Time for Mass. Republicans to Ask, Brad Bailey Won't You Please Come Home?

Monday, December 3, 2012

Woe is the Republican Party of Massachusetts, seemingly sidelined forever to a zone of electoral irrelevance.
Slightly more than 11% of the registered voters in our state are members of the party of Lincoln.
In the upcoming legislative session (2013-14), only four of the 40 members of the Senate and 29 of the 160 representatives in the House will be from the Grand Old Party.  Republicans actually lost four House seats on November 6. 
The biggest blows Republicans suffered this year were the dual defeats of U.S. Senator Scott Brown in a high-profile battle with political newcomer Elizabeth Warren and of Richard Tisei, the former Senate minority leader and former lieutenant governor candidate.  Tisei failed in the Sixth Congressional District to beat an incumbent considered by many people to be eminently beatable, John Tierney. 

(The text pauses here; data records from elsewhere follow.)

Calculated properties

Q: What does MACE-MPA-0 (machine-learned potential) give for K2NaBP2 (C2/m)?
A: The volume is 26.8 Å³/atom.
Experiment gives K2NaBP2 (C2/m) a volume of 27.16 Å³/atom (diffraction).

Task: estimate the SevenNet-0+D3(BJ) (machine-learned potential) result for Te2O3F2 (P-1).
Answer: volume 13.5 Å³/atom

Task: estimate the PBEsol result for CrPt₇ (P1̄, No. 2).
Answer: volume 14.7 Å³/atom

Task: estimate the SevenNet-0 (machine-learned potential) result for MnCo₄ (I4/m, No. 87).
Answer: volume 10.9 Å³/atom

Q: What does r2SCAN give for Ru₃RhCo₅ (Fmm2, No. 42)?
A: The volume is 12.3 Å³/atom.

Q: What does PBEsol give for Sc₆Ag₅AuAl₆ (P3, No. 143)?
A: The volume is 18.2 Å³/atom.

Task: estimate the HSE12s result for NbW₂Pt₂Si₆ (Cm, No. 8).
Answer: volume 14.3 Å³/atom

Q: What does r2SCAN give for rock-salt SrS?
A: The volume is 27.6 Å³/atom.
Measurements on SrS (Fm-3m) find a volume of 27.14 Å³/atom (diffraction).

Q: What does SevenNet-l3i5 (machine-learned potential) give for VCo₃Ni₃ (P6₃/m, No. 176)?
A: The volume is 10.8 Å³/atom.

Q: What does r2SCAN give for WS₂O (Cmme, No. 67)?
A: The volume is 23.9 Å³/atom.

Q: What does optB88-vdW give for Li₂O (Fm3̄m, No. 225)?
A: The volume is 8.5 Å³/atom.
In experiments on it, the volume is 8.18 Å³/atom (diffraction).

Q: What does PET-OMat-S (machine-learned potential) give for CuFeCoGe₂ (Pmma, No. 51)?
A: The volume is 13.0 Å³/atom.

Task: estimate the r2SCAN result for Ni2CuAl4 (Amm2).
Answer: volume 13.1 Å³/atom

Q: What does PBEsol give for CuGa2PSeS (C2221)?
A: The volume is 19.9 Å³/atom.

Task: estimate the r2SCAN result for Ti3W4 (Fmm2).
Answer: volume 16.2 Å³/atom

Q: What does MACE-MPA-0 (machine-learned potential) give for Co₂Ir₃Al₅ (C2/m, No. 12)?
A: The volume is 13.0 Å³/atom.

Q: What does SevenNet-l3i5+D3(BJ) (machine-learned potential) give for In₃AlSb₄ (Fmm2, No. 42)?
A: The volume is 33.4 Å³/atom.

Q: What does PBEsol give for SiO₂ (P2₁/c, No. 14)?
A: The volume is 14.8 Å³/atom.
Experiment gives SiO2 (P3221) a volume of 12.56 Å³/atom (298 K, diffraction).

Q: What does PET-OMat-S (machine-learned potential) give for Cs₂RbCrF₆ (Fm3̄m, No. 225)?
A: The volume is 20.5 Å³/atom.

Q: What does PBEsol give for L12 Ni₃Ge (Pm3̄m, No. 221)?
A: The volume is 10.9 Å³/atom.

Q: What does LDA give for HgS (Cmc2₁, No. 36)?
A: The volume is 24.8 Å³/atom.
As measured, HgS (F-43m) has a volume of 25.05 Å³/atom (diffraction).

Q: What does PBEsol give for RbGeH₃ (P2₁/m, No. 11)?
A: The volume is 17.9 Å³/atom.

Task: estimate the SevenNet-l3i5+D3(BJ) (machine-learned potential) result for In₂Se₂S₃ (C2/m, No. 12).
Answer: volume 25.1 Å³/atom

Task: estimate the PBEsol result for CuInSn₂ (P4/mmm, No. 123).
Answer: volume 22.1 Å³/atom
CoTa$_{6}$C$_{3}$S$_{6}$ (space group C2/m) | DFT-r2SCAN | theoretical density 9.50 g/cm^3 | cohesive energy of the solid 6.80 eV atom⁻¹ | electronic DOS g(E$_{F}$) 0.26 per eV per atom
r2SCAN meta-GGA run on MgTiIrPt [F-43m] finished: real part of the dielectric function at 633 nm = -0.08, imaginary permittivity ε″ at 633 nm = 17
r2SCAN meta-GGA run on La2CuAg3Sn4 [P-4m2] finished: real part of the dielectric function at 633 nm = -0.47, imaginary permittivity ε″ at 633 nm = 19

[r²SCAN] amorphous InGaZnO4 of low density (5.24 g/cm³), In atom (bonded to 6 O at 2.12 to 2.36 Å), defect-free, quenched sample 2 (remark: such values missed their lab check, which had only other elements; a learned potential made the glass): ¹¹⁵In NMR quadrupolar coupling parameter C_Q = 99 MHz, EFG tensor asymmetry = 0.84
[HSE06 on r2SCAN geometries] amorphous 4:1:1 indium-gallium-zinc oxide, In atom (bonded to 6 O at 2.07 to 2.33 Å), non-defective cell, melt-quench realization 3 (remark: such values missed their lab check, which had only other elements; a learned potential made the glass): ¹¹⁵In NMR quadrupolar coupling parameter C_Q = 210 MHz
[HSE06 on r2SCAN geometries] amorphous 1:1:4 indium-gallium-zinc oxide, In atom (bonded to 6 O; to 5 O without the defect; 3.14 Å from the defect) at an O vacancy (charge +2; the missing O was bonded to 2 Ga and 1 Zn; nearest metals Zn at 2.6 Å, Ga at 3.0 Å, Zn at 3.1 Å, Ga at 3.1 Å and In at 3.1 Å) (remark: such values missed their lab check, which had only other elements; a learned potential made the glass; includes a lasting rearrangement of the glass): ¹¹⁵In NMR quadrupolar coupling parameter C_Q = 274 MHz
[r²SCAN] amorphous 3:1:1 indium-gallium-zinc oxide, In atom (bonded to 5 O; 3.10 Å from the defect) at interstitial H (charge -1; as H on metal; nearest metals In at 1.7 Å, In at 2.1 Å, In at 3.1 Å, In at 3.5 Å and Ga at 4.0 Å) (remark: such values missed their lab check, which had only other elements; a learned potential made the glass; usually not the lowest form at this charge; includes a lasting rearrangement of the glass): ¹¹⁵In NMR quadrupolar coupling parameter C_Q = 270 MHz, EFG tensor asymmetry = 0.48
[LAK on r2SCAN geometries] amorphous In-Ga oxide (In:Ga = 3:1), In atom (bonded to 5 O; 3.94 Å from the defect) at interstitial H (charge +1; as a hydroxyl; nearest metals In at 2.6 Å, In at 2.7 Å, In at 2.8 Å, Ga at 2.9 Å and In at 3.5 Å) (remark: such values missed their lab check, which had only other elements; a learned potential made the glass): ¹¹⁵In NMR quadrupolar coupling parameter C_Q = -153 MHz
[r²SCAN] amorphous In-Ga-Zn oxide (In:Ga:Zn = 4:2:3), In atom (bonded to 7 O; to 6 O without the defect; 2.84 Å from the defect) at interstitial H (charge +1; as a hydroxyl; nearest metals In at 2.7 Å, Ga at 2.7 Å, In at 2.8 Å, In at 2.8 Å and Ga at 3.2 Å) (remark: such values missed their lab check, which had only other elements; a learned potential made the glass): ¹¹⁵In NMR quadrupolar coupling parameter C_Q = -203 MHz, EFG tensor asymmetry = 0.66
[LAK on r2SCAN geometries] amorphous In-Ga-Zn oxide (In:Ga:Zn = 10:1:1), In atom (with a share of the trapped electrons; neighbours O at 2.11, 2.15, 2.16 and 2.16 Å; nearest metal In at 3.05 Å; 1.97 Å from the defect) at an O vacancy (charge 0; the missing O was bonded to 4 In; nearest metals In at 2.0 Å, In at 2.0 Å, In at 2.5 Å, In at 3.0 Å and Zn at 3.4 Å) (remark: such values missed their lab check, which had only other elements; a learned potential made the glass; it may ionize in a larger cell): ¹¹⁵In NMR quadrupolar coupling parameter C_Q = -173 MHz, EFG tensor asymmetry = 0.71
[HSE06 on r2SCAN geometries] amorphous In-Ga-Zn oxide (In:Ga:Zn = 3:1:2), In atom (bonded to 6 O; 2.74 Å from the defect) at an O vacancy holding two H (charge +2; as one H on metal and a hydroxyl; the missing O was bonded to 2 In, 1 Ga and 1 Zn; nearest metals In at 2.0 Å, In at 2.2 Å, Ga at 2.2 Å, Zn at 2.9 Å and Ga at 3.4 Å) (remark: such values missed their lab check, which had only other elements; a learned potential made the glass): ¹¹⁵In NMR quadrupolar coupling parameter C_Q = 237 MHz
[HSE06 on r2SCAN geometries] amorphous 2:1:1 indium-gallium-zinc oxide, In atom (bonded to 5 O and 1 H; to 6 O without the defect; 2.07 Å from the defect) at an O vacancy holding one H (charge +1; as H on metal; the missing O was bonded to 2 In and 1 Ga; nearest metals In at 2.1 Å, In at 2.1 Å, Ga at 2.8 Å, Zn at 3.7 Å and Ga at 3.9 Å) (remark: such values missed their lab check, which had only other elements; a learned potential made the glass; includes a lasting rearrangement of the glass): ¹¹⁵In NMR quadrupolar coupling parameter C_Q = 184 MHz
[LAK on r2SCAN geometries] amorphous indium-gallium oxide (1:1 In:Ga), In atom (bonded to 7 O at 2.05 to 2.42 Å), non-defective cell, melt-quench realization 1 (remark: such values missed their lab check, which had only other elements; a learned potential made the glass): ¹¹⁵In NMR quadrupolar coupling parameter C_Q = -315 MHz
[r²SCAN] amorphous 1:2:1 indium-gallium-zinc oxide, In atom (with a share of the trapped electrons; neighbours O at 2.09, 2.10, 2.17 and 2.62 Å; nearest metal In at 2.73 Å; 3.89 Å from the defect) at an O vacancy holding one H (charge -1; as H on metal; the missing O was bonded to 1 Ga and 3 Zn; nearest metals Zn at 1.7 Å, Zn at 1.8 Å, Zn at 2.3 Å, Ga at 2.8 Å and In at 3.5 Å) (remark: such values missed their lab check, which had only other elements; a learned potential made the glass; metals trap two of the electrons, and in HSE06 such forms are almost never as stable as charge +1): ¹¹⁵In NMR quadrupolar coupling parameter C_Q = 339 MHz, EFG tensor asymmetry = 0.83
[r²SCAN] amorphous In2O3, In atom (neighbours O at 2.08, 2.17, 2.24, 2.30 and 2.62 Å; H at 1.81 Å; nearest metal In at 3.21 Å; 1.81 Å from the defect) at an O vacancy holding one H (charge +1; as H on metal; the missing O was bonded to 4 In; nearest metals In at 2.0 Å, In at 2.5 Å, In at 2.6 Å, In at 3.0 Å and In at 3.7 Å) (remark: such values missed their lab check, which had only other elements; a learned potential made the glass): ¹¹⁵In NMR quadrupolar coupling parameter C_Q = 271 MHz, EFG tensor asymmetry = 0.67
[HSE06 on r2SCAN geometries] amorphous 1:1:2 indium-gallium-zinc oxide, In atom (bonded to 5 O; 3.29 Å from the defect) at interstitial H (charge -1; as a hydroxyl; nearest metals Zn at 2.3 Å, Zn at 2.3 Å, Ga at 2.5 Å, Ga at 2.8 Å and In at 3.0 Å) (remark: such values missed their lab check, which had only other elements; a learned potential made the glass; metals trap two of the electrons, and in HSE06 such forms are almost never as stable as charge +1): ¹¹⁵In NMR quadrupolar coupling parameter C_Q = -167 MHz
[LAK on r2SCAN geometries] amorphous 5:1:3 indium-gallium-zinc oxide, In atom (bonded to 5 O; to 6 O without the defect; 2.49 Å from the defect) at an O vacancy (charge 0; the missing O was bonded to 2 In, 1 Ga and 1 Zn; nearest metals Ga at 1.7 Å, Zn at 1.7 Å, In at 2.5 Å, In at 3.0 Å and Ga at 3.5 Å) (remark: such values missed their lab check, which had only other elements; a learned potential made the glass): ¹¹⁵In NMR quadrupolar coupling parameter C_Q = -151 MHz
[LAK on r2SCAN geometries] amorphous indium-zinc oxide (1:5 In:Zn), In atom (bonded to 5 O; 2.68 Å from the defect) at interstitial H (charge -1; as H on metal; nearest metals Zn at 1.7 Å, Zn at 1.7 Å, In at 2.7 Å, In at 3.0 Å and Zn at 3.0 Å) (remark: such values missed their lab check, which had only other elements; a learned potential made the glass; usually not the lowest form at this charge): ¹¹⁵In NMR quadrupolar coupling parameter C_Q = 292 MHz
[r²SCAN] amorphous 2:1:3 indium-gallium-zinc oxide, In atom (bonded to 6 O at 2.08 to 2.43 Å), non-defective cell, melt-quench realization 1 (remark: such values missed their lab check, which had only other elements; a learned potential made the glass): ¹¹⁵In NMR quadrupolar coupling parameter C_Q = -214 MHz, EFG tensor asymmetry = 0.77
[r²SCAN] amorphous In-Ga-Zn oxide (In:Ga:Zn = 5:1:6), In atom (bonded to 5 O; 3.33 Å from the defect) at an O vacancy holding two H (charge 0; as two H on metals; the missing O was bonded to 1 In and 3 Zn; nearest metals Zn at 1.9 Å, Zn at 1.9 Å, In at 2.1 Å, Zn at 2.2 Å and In at 3.6 Å) (remark: such values missed their lab check, which had only other elements; a learned potential made the glass): ¹¹⁵In NMR quadrupolar coupling parameter C_Q = -88 MHz, EFG tensor asymmetry = 0.24
[HSE06 on r2SCAN geometries] amorphous In-Ga-Zn oxide (In:Ga:Zn = 2:2:1), In atom (bonded to 5 O at 2.02 to 2.27 Å) (the lower in coupling of 2 such), defect-free, quenched sample 4 (remark: such values missed their lab check, which had only other elements; a learned potential made the glass): ¹¹⁵In NMR quadrupolar coupling parameter C_Q = 160 MHz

“People” were shown once again not to know much.
As Republicans struggle to rebuild, they’re going to have to come up with more candidates in the mold of Tisei and Brown, who, even though they lost this year, are widely regarded as persons of high quality -- good guys and good candidates who simply could not withstand an Obama tide that drove turnout in this state to 73%.
One old party hand they should be giving a look to is a gentleman who last held office 16 years ago and has lately been in the news because of his work as a defense attorney, Brad Bailey of Winchester, who’s from a long line of distinguished Yankee Republicans. 
Bailey is now serving as the lead defense counsel in the ongoing trial of former State Treasurer Tim Cahill, who’s accused of improperly using his authority to order advertising promoting the Massachusetts Lottery, which he was in charge of, while running as an independent for governor in 2010.
Bailey got his undergraduate degree, with honors, from Harvard and his juris doctor from one of the best law schools in the nation, the University of Virginia.  He passed the bar not only in Massachusetts but also New York, which has perhaps the toughest exam of all the states.  His work in the public sector includes illustrious stints as: assistant U.S. attorney for the District of Massachusetts, felony prosecutor for the Manhattan district attorney’s office, assistant district attorney in Middlesex County, Massachusetts, and head of the Massachusetts Governor’s Alliance Against Drugs.
In 1994, then Governor William Weld appointed Bailey to serve the unexpired part of the term of Middlesex Sheriff John McGonigle, who had been convicted of corruption charges.  When running for a full term as sheriff in 1996, Bailey was defeated by then Malden State Rep. Jim DiPaola. 
In 1998, Bailey took on his former boss, Middlesex District Attorney Tom Reilly, in a spirited race for Attorney General, and lost badly.
My guess is Bailey is not at all interested in running for office again.  He’s been away from politics for 14 years and has made a good life for himself and his family (he and his wife have four kids) without politics.
Republican strategists, looking at Bailey’s losses in the sheriff and attorney general elections, may well entertain a new Bailey candidacy for some prominent office – say in the Congress, the state senate, or the executive branch – with some reluctance.
But entertain it they should for the simple reason that Bailey is a man of high intelligence, impeccable character, good judgment and untarnished reputation.  They don’t grow Brad Baileys on every tree in the tiny Republican vineyard. 
Bearing is fate, the Romans believed. 
Bailey has the bearing of a leader. He deserves another shot at office.